Agents Make Ex Gratia Payments to Avoid CPR Prosecutions
It appears that there has been just one successful prosecution brought under Consumer Protection Regulations (CPRs), but there have been “hundreds or maybe thousands of ex gratia payments.”
Agents made the payments secretly to dissatisfied buyers and tenants, who “wasted time and money pursuing a property only to find out some material fact that they should have been informed about at the outset.”
The payments would have been made to customers on the basis of signing non-disclosure agreements to settle the matter.
The deals avoid the agents going to court and consumers receive direct payment in these agreements, which they do not benefit from if the agent is fined in court.
This was all revealed by compliance expert Michael Day, of consultancy company Integra, who says that agents must take CPRs seriously.

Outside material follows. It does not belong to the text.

Simulation summary

amorphous SiO2 with 4.1 OH per nm², reaction O-H* + HfCl4 → O-HfCl3* + HCl at a full inhibitor layer of bis(dimethylamino)dimethylsilane (bound by SiMe2(NMe2)2 + H* → SiC4H12N* + C2H7N; 2.1 per nm²), 1.45 nm² cell, gas at 10 Pa by transition-state theory on HSE06-D3(BJ)//r2SCAN+rVV10 (remark: not checked against measurements; one patch of a glass that a learned potential made; the slab has a lower form; with estimated vibrations) → Arrhenius activation energy for desorption of the gaseous product at 250 °C 0.31 eV, log10 of the rate coefficient for desorption of the gaseous product in s⁻¹ at 250 °C 12.6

He warns that agents must become “much more vigilant in seeking out and obtaining information than they may have been previously.”1
Failure to disclose a fact about a property that could affect a buyer’s decision – not just on making an offer or to commission a surveyor or conveyancer, but to view a property – could harm agents.
Day supports the Property Ombudsman’s advice, which is to disclose any information, regardless of any doubt.
Agents can be fined up to £5,000 per offence in a magistrates’ court, or an unlimited fine at a crown court. Two-year prison sentences are also possible.